Wherever the word "parameter" turns up in a line of the entries, copy that line.

• • •

First-principles data

In4PSb3 [Pmm2, orthorhombic], +1.2% uniaxial strain parallel to [001] by optB88-vdW => calculated electronic band gap 0.00 eV
barium zirconium titanium oxide Ba2ZrTiO6 [P4/mmm, tetragonal] by PBEsol => calculated electronic band gap 2.27 eV [measured: Ba2ZrTiO6 (alloy, Pm-3m): band gap = 3.3 eV (diffuse reflectance)]
scandium indium aluminum nitride Sc5InAlN7 [Cm, monoclinic], biaxially strained by -2.4% in the (001) plane by revPBE => calculated electronic band gap 0.65 eV
strontium aluminum zirconium oxide SrAl2ZrO6 [I-42m, tetragonal] by LAK => calculated electronic band gap 3.32 eV
nickel titanium lead oxide Ni4TiPbO8 [F-43m, cubic] by RPBE (remark: not the ground state) => calculated electronic band gap 0.00 eV
hafnium tin oxide HfSnO4 [Cmmm, orthorhombic], biaxially strained by -0.5% in the (001) plane by HSE06 => calculated electronic band gap 4.13 eV
sodium germanide NaGe5 [P-42_1m, tetragonal], +1% uniaxial strain parallel to [110] by r2SCAN+rVV10 => calculated electronic band gap 0.00 eV
CdI2-type HfS2, +3% (0001) biaxial strain, out-of-plane dimension fixed by optB88-vdW => calculated electronic band gap 1.25 eV [measured: unstrained HfS2 (1T octahedral layered, P-3m1): band gap = 1.96 eV]
Ga3PAs2 [Cc, monoclinic], biaxially strained by +1.5% in the (010) plane by GLLB-SC => calculated electronic band gap 1.26 eV
GeSi3O8 [Cmmm, orthorhombic] by GW (G0W0 from PBE) => calculated electronic band gap 6.63 eV
Al2YBN4 [Amm2, orthorhombic] by PBE+D3(BJ) => calculated electronic band gap 0.00 eV
Al4Ga4N7As [Cm, monoclinic] by PBEsol => calculated electronic band gap 0.00 eV
In2AlP2As [Imm2] by HSE06@PBE => calculated electronic band gap 1.94 eV
copper bismuth selenide CuBiSe2 [P3m1, trigonal] by HSE06 => calculated electronic band gap 0.00 eV
magnesium zinc selenide MgZnSe2 [Cm, monoclinic] by HSE06@PBE => calculated electronic band gap 2.94 eV
tin zinc selenide Sn4ZnSe5 [I4/mmm, tetragonal], under 6 GPa by PBEsol => calculated electronic band gap 0.00 eV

Calculated properties

According to r2SCAN meta-GGA, ordered K2RbAu2Br0.5Cl0.5 (space group I-4m2, #119) has a volume of 31.4 Å³/atom.
At the WC level, Au3Ag2In (space group P-6m2) shows a volume of 18.0 Å³/atom.
According to DFT-LDA, KAlO2 (potassium metaaluminate) (space group P63/mmc, #194) has a volume of 10.7 Å³/atom. Measurements on KAlO2 (Pbca) find a volume of 14.35 Å³/atom (300 K, diffraction).
According to DFT-LDA, MgScNO (space group P4/mmm, #123) (at a pressure of 7.5 GPa) has a volume of 9.8 Å³/atom.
Simulation summary

compound & symmetry & theory & average v$_F$ [10⁵ m/s] \\
\hline
Ca$_2$In & I4/mmm & optB88-vdW & 5.225 \\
{"formula": "HfPdIn2", "sg": "P4/mmm", "xc": "r2SCAN+SOC", "ΔH_f [eV atom⁻¹]": -0.43}
{"formula": "Ti2NbMoN4", "sg": "P-6m2", "xc": "rev-vdW-DF2", "remark": "doubtful: it includes the strain energy of another functional's geometry", "ΔH_f [eV atom⁻¹]": -1.38}
{"formula": "tetragonal In4GeS3", "sg": "I4/mmm, no. 139", "xc": "PET-OMat-S (machine-learned potential)", "ΔH_f [eV atom⁻¹]": -0.30}
{"formula": "tetragonal Zn2FeY3", "sg": "P4/mmm, no. 123", "xc": "PBEsol", "ΔH_f [eV atom⁻¹]": -0.17}
{"formula": "orthorhombic ordered ZnS0.25Te0.75", "sg": "Pmm2, no. 25", "xc": "r2SCAN", "ΔH_f [eV atom⁻¹]": -0.63}
{"formula": "NaAuSe2", "sg": "C2/m", "xc": "vdW-DF", "remark": "doubtful: it relaxed to a cell whose proportions differ from the given one's by over 8%", "ΔH_f [eV atom⁻¹]": -0.47}
{"formula": "Pb2ZnSnTe4", "sg": "R-3m", "xc": "MACE-MPA-0 (machine-learned potential)", "ΔH_f [eV atom⁻¹]": -0.32}
{"formula": "tetragonal Cu2VZrGe4", "sg": "P4mm, no. 99", "xc": "LDA", "remark": "doubtful: it includes the strain energy of another functional's geometry", "ΔH_f [eV atom⁻¹]": -0.36}
{"formula": "tetragonal ordered GaAs0.75Sb0.25", "sg": "P-4m2, no. 115", "xc": "PET-OMAD-S (machine-learned potential)", "ΔH_f [eV atom⁻¹]": -0.25}
{"formula": "hexagonal InTi4MgN2", "sg": "P-6m2, no. 187", "xc": "MS-B86bl", "ΔH_f [eV atom⁻¹]": -0.96}
{"formula": "cubic ordered Mg0.25Cd0.75S", "sg": "P-43m, no. 215", "xc": "MACE-MPA-0 (machine-learned potential)", "ΔH_f [eV atom⁻¹]": -0.84}
{"formula": "rhombohedral NbAlMg2O6", "sg": "R3, no. 146", "xc": "PBEsol", "ΔH_f [eV atom⁻¹]": -2.84}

{"formula": "La2FeSnS6", "sg": "Fm-3m", "xc": "MACE-MPA-0 (machine-learned potential)", "remark": "without LO-TO splitting", "highest-frequency Γ mode without LO–TO splitting [1/cm]": 329}
{"formula": "Al2CdNiBe2", "sg": "Pm", "case": "under 12 GPa", "xc": "GGA-PBE", "density of electronic states g(E) within roughly 0.4 eV on either side of the Fermi level [states/eV per atom]": 0.314}
{"formula": "IrHfCaSrO6", "sg": "I-4", "xc": "GGA-PBE", "density of electronic states g(E) within roughly 0.2 eV on either side of the Fermi level [states/eV per atom]": 0.406, "spin polarisation near the Fermi level [%]": -62.81, "largest local magnetic moment (spin contribution) [μ_B]": 0.567}
{"formula": "rock-salt nickel oxide", "xc": "WC", "remark": "not the ground state", "spin polarisation near the Fermi level [%]": 2.73}
{"formula": "W4S5Se3", "sg": "Cm", "case": "ordering with Cm symmetry, 45% of pairs unlike", "xc": "DFT-LDA", "remark": "doubtful: it includes the strain energy of another functional's geometry", "formation energy per atom [eV per atom]": -0.87}
{"formula": "B2NP", "sg": "P-6m2", "xc": "rev-vdW-DF2", "formation energy per atom [eV per atom]": 0.13}
{"formula": "cubic LaAlO3", "sg": "Pm-3m", "xc": "TPSS", "computed Eg [eV]": 3.47, "expt.": "LaAlO3 (amorphous): band gap = 5.6 eV"}
{"formula": "GaAlAs2", "sg": "P3m1", "xc": "GGA-PBE", "density ρ [g/cm³]": 4.327, "mean nearest-neighbor separation [Å]": 2.483, "lattice parameter a [Å]": 4.050, "lattice constant c [Å]": 13.32, "average distance from the As site to its 4 nearest neighbors [Å]": 2.486}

Crystal, Symmetry, Case, Theory, Remark, Result
OSG (SiCOH) with a Si-CH2-Si to Si-O-Si ratio of 1:3 (Si32C16O48H32 cell), -, "one CO2 molecule, energetically preferred site in one glass model, centered 2.76 Å from the nearest atom of the unperturbed network, closest approach O–H at 2.62 Å", r2SCAN on r2SCAN+rVV10 geometries, not checked against measurements; the glass is a bond-switching model, "solution energy (relative to the free gas, negative if bound) -0.17 eV"
interstitial Al in amorphous TiO2, -, "+3 charge state, Fermi level at the middle of the gap, averaged over supercells using the most stable site in each", HSE06 on r2SCAN geometries, not checked against measurements; a learned potential made the glass, solution energy relative to a free aluminum atom -10.49 eV
interstitial Mo in amorphous GeSe2, -, "+3 charge state, Fermi level at the middle of the gap, averaged over supercells using the most stable site in each", DFT-r2SCAN, not checked against measurements; a learned potential made the glass; the guest binds to a flaw of the glass in some cells; the glass settled further in some cells; charge or spin leaves the guest in some cells, heat of solution relative to bulk Mo 2.18 eV; solution energy relative to a free molybdenum atom -3.43 eV
interstitial Ge in amorphous TaN, -, "initially placed in the largest voids and relaxed, averaged over sites", PBEsol on r2SCAN geometries, not checked against measurements; a learned potential made the glass; the glass settled further at some sites, heat of solution relative to bulk Ge 0.91 eV
interstitial Ca in amorphous SiO2, -, "+2 charge state, Fermi level at the middle of the gap, averaged over supercells using the most stable site in each", PBEsol on r2SCAN geometries, not checked against measurements; a learned potential made the glass, heat of solution relative to bulk Ca -1.80 eV; solution energy relative to a free calcium atom -3.91 eV
hydrogenated amorphous silicon nitride (SiN:H) with 20% H (modelled as Si44N62H26), -, "one H2O molecule, at one cell's lowest site, centred 2.05 Å from the nearest atom of the undisturbed glass, closest contact H to N 1.86 Å", r2SCAN+rVV10, "not checked against measurements; the glass is a bond-switching model; for the intact gas, which may also react with the glass", "solution energy (relative to the free gas, negative if bound) -0.82 eV; ZPE correction to the solution energy 0.11 eV"
Si2 Ti1, Fddd, "point defect Cl(i), energetically most favorable site, Cl dislodges Si and takes its place, 5 Ti and 10 Si around Cl, host Si moved off regular sites, for HCl decomposing to dissolved Cl and free H2", PBEsol on rescaled r2SCAN geometries, not checked against measurements, solution energy without ZPE correction 4.46 eV; impurity solution energy after r2SCAN zero-point correction 4.46 eV
amorphous Si4O5N2, -, "one N2 molecule, at one cell's lowest site, centred 3.06 Å from the nearest atom of the undisturbed glass, closest contact N to O 2.93 Å", rev-vdW-DF2 on r2SCAN+rVV10 geometries, not checked against measurements; a learned potential made the glass, "solution energy (relative to the free gas, negative if bound) -0.24 eV"
interstitial La in amorphous Ga2O3, -, "+1 charge state, Fermi level at the middle of the gap, averaged over supercells using the most stable site in each", r2SCAN+rVV10 on r2SCAN geometries, not checked against measurements; a learned potential made the glass, heat of solution relative to bulk La -6.03 eV; solution energy relative to a free lanthanum atom -10.24 eV
interstitial W in amorphous Ta50C25N25, -, "initially placed in the largest voids and relaxed, averaged over sites", DFT-r2SCAN, not checked against measurements; a learned potential made the glass; the glass settled further at some sites, heat of solution relative to bulk W 0.85 eV
interstitial Cu in amorphous La2Si2O7, -, "-1 charge state, Fermi level at the middle of the gap, averaged over supercells using the most stable site in each", HSE06 on r2SCAN geometries, not checked against measurements; a learned potential made the glass, solution energy relative to a free copper atom 0.24 eV
interstitial Co in organosilicate glass (SiCOH) with a CH3/Si ratio of 2/3, -, "charge state q = 0, lowest-energy site per supercell, averaged over supercells", PBEsol on r2SCAN geometries, not checked against measurements; the glass is a bond-switching model, heat of solution relative to bulk Co 4.38 eV; solution energy relative to a free cobalt atom -1.44 eV
AlN (amorphous), -, "one H2O molecule, energetically preferred site in one glass model, centered 2.15 Å from the nearest atom of the unperturbed network, closest approach H–N at 1.44 Å", PBE0-D3(BJ) on r2SCAN+rVV10 geometries, "not checked against measurements; a learned potential made the glass; for the intact gas, which may also react with the glass", "solution energy (relative to the free gas, negative if bound) 0.24 eV"
N1 Ti1, Fm-3m, "point defect I(i), energetically most favorable site, I dislodges N and takes its place, 6 Ti and 13 N around I, host N moved off regular sites, for HI decomposing to dissolved I and free H2", PBEsol on rescaled r2SCAN geometries, "not checked against measurements; the small cell strains the interstitial, raising its energy", solution energy without ZPE correction 14.31 eV; impurity solution energy after r2SCAN zero-point correction 14.34 eV
an extra Na atom in amorphous Ru50Ta50, -, "relaxed from the largest voids, mean over sites", RPBE on r2SCAN geometries, not checked against measurements; a learned potential made the glass, heat of solution relative to bulk Na 2.80 eV; saddle-point solution energy of the lowest-barrier hop vs. bulk Na 4.35 eV
an extra Ru atom in borophosphosilicate glass with three B and two P to 14 Si, -, "charge +1, Fermi level at mid-gap, mean over cells' lowest sites", r2SCAN+rVV10 on r2SCAN geometries, not checked against measurements; the glass is a bond-switching model, heat of solution relative to bulk Ru 3.97 eV; solution energy relative to a free ruthenium atom -2.70 eV
W, Im-3m, "N trapped at a vacancy, N next to 5 W, including the vacancy's formation, N taken from NH3 with release of H2", RPBE on rescaled r2SCAN geometries, not checked against measurements, solution energy without ZPE correction 3.38 eV; impurity solution energy after r2SCAN zero-point correction 2.98 eV
interstitial Sr in amorphous Al2O3, -, "charge state q = 0, lowest-energy site per supercell, averaged over supercells", HSE06 on r2SCAN geometries, not checked against measurements; a learned potential made the glass; charge or spin leaves the guest in some cells; the glass settled further in some cells, solution energy relative to a free strontium atom -0.98 eV
C1 W1, P-6m2, point defect Ru(C), optB86b-vdW on r2SCAN geometries, not checked against measurements, "E_sol(Ru), μ_Ru = E_bulk(Ru), μC = E(diamond) 7.79 eV"
Al3 Sc1, Pm-3m, "B bound to the Sc vacancy, B with 4 Al and 1 Sc neighbors, incl. vacancy formation, μ_B from B2H6 with H2 released, μ_Sc from pure Sc", PBEsol on rescaled r2SCAN geometries, not checked against measurements; a site further from the vacancy may bind it more, solution energy without ZPE correction 4.09 eV; impurity solution energy after r2SCAN zero-point correction 3.75 eV
single Co impurity in OSG (SiCOH) with a CH3/Si ratio of 1, -, "+2 charge state, Fermi level at the middle of the gap, averaged over supercells using the most stable site in each", DFT-r2SCAN, not checked against measurements; the glass is a bond-switching model, heat of solution relative to bulk Co 4.81 eV; solution energy relative to a free cobalt atom 0.18 eV
Si3 Ti5, P63/mcm, "point defect Cu(Si), element-rich limits at μi = μi(pure element) or where a vacancy formation energy reaches zero, other compounds neglected", optB86b-vdW on r2SCAN geometries, not checked against measurements, "solution energy of Cu under Ti-rich conditions, relative to bulk Cu 0.06 eV; solution energy of Cu under Si-rich conditions, relative to bulk Cu 2.13 eV"
Ru1 Si1, Pm-3m, "F bound to the Ru vacancy, F with 3 Si and 1 Ru neighbors, incl. vacancy formation, μ_F from HF with H2 released, μ_Ru from pure Ru", RPBE on rescaled r2SCAN geometries, not checked against measurements, solution energy without ZPE correction 4.51 eV; impurity solution energy after r2SCAN zero-point correction 4.44 eV
Al3 Ti1, I4/mmm, "point defect C(i), energetically preferred site, surrounded by 4 Al and 2 Ti, C chemical potential from diamond", RPBE on rescaled r2SCAN geometries, not checked against measurements, solution energy without ZPE correction 0.42 eV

First-principles data

crystal  case  functional  remark  isotropic ⁶⁷Zn hyperfine coupling constant [MHz]  smallest-magnitude ⁶⁷Zn A-tensor principal component [MHz]  zinc-67 principal hyperfine parameter A of intermediate magnitude [MHz]  principal ⁶⁷Zn HFCC (largest in magnitude) [MHz]
amorphous ternary oxide containing indium and zinc in a mole ratio of 1 to 1  Zn atom (neighbours O at 1.95, 1.99, 2.04 and 2.09 Å; nearest metal Zn at 2.80 Å; 2.08 Å from the defect) at an O vacancy (charge +1; the missing O was bonded to 2 In and 1 Zn; nearest metals In at 2.0 Å, Zn at 2.1 Å, In at 2.2 Å, In at 3.1 Å and In at 3.3 Å)  HSE06 on r2SCAN geometries  not checked against measurements; a learned potential made the glass; it may ionize in a larger cell; the isotropic part lacks core polarization; this form is never the stable one in HSE06  18.1  15.8  16.2  22.2
amorphous In-Zn oxide (In:Zn = 1:3)  Zn atom (neighbours O at 1.95, 1.98, 2.01 and 2.34 Å; nearest metal Zn at 2.79 Å; 2.11 Å from the defect) at an O vacancy (charge +1; the missing O was bonded to 1 In and 3 Zn; nearest metals In at 1.9 Å, Zn at 2.0 Å, Zn at 2.1 Å, Zn at 2.3 Å and Zn at 3.4 Å)  LAK on r2SCAN geometries  not checked against measurements; a learned potential made the glass; it may ionize in a larger cell; the isotropic part lacks core polarization; this form is never the stable one in HSE06  33.2  30.7  31.3  37.7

• • •

Solution to this task -
{"formula": "GaAlAs2", "sg": "P3m1", "xc": "GGA-PBE", "density ρ [g/cm³]": 4.327, "mean nearest-neighbor separation [Å]": 2.483, "lattice parameter a [Å]": 4.050, "lattice constant c [Å]": 13.32, "average distance from the As site to its 4 nearest neighbors [Å]": 2.486}
crystal  case  functional  remark  isotropic ⁶⁷Zn hyperfine coupling constant [MHz]  smallest-magnitude ⁶⁷Zn A-tensor principal component [MHz]  zinc-67 principal hyperfine parameter A of intermediate magnitude [MHz]  principal ⁶⁷Zn HFCC (largest in magnitude) [MHz]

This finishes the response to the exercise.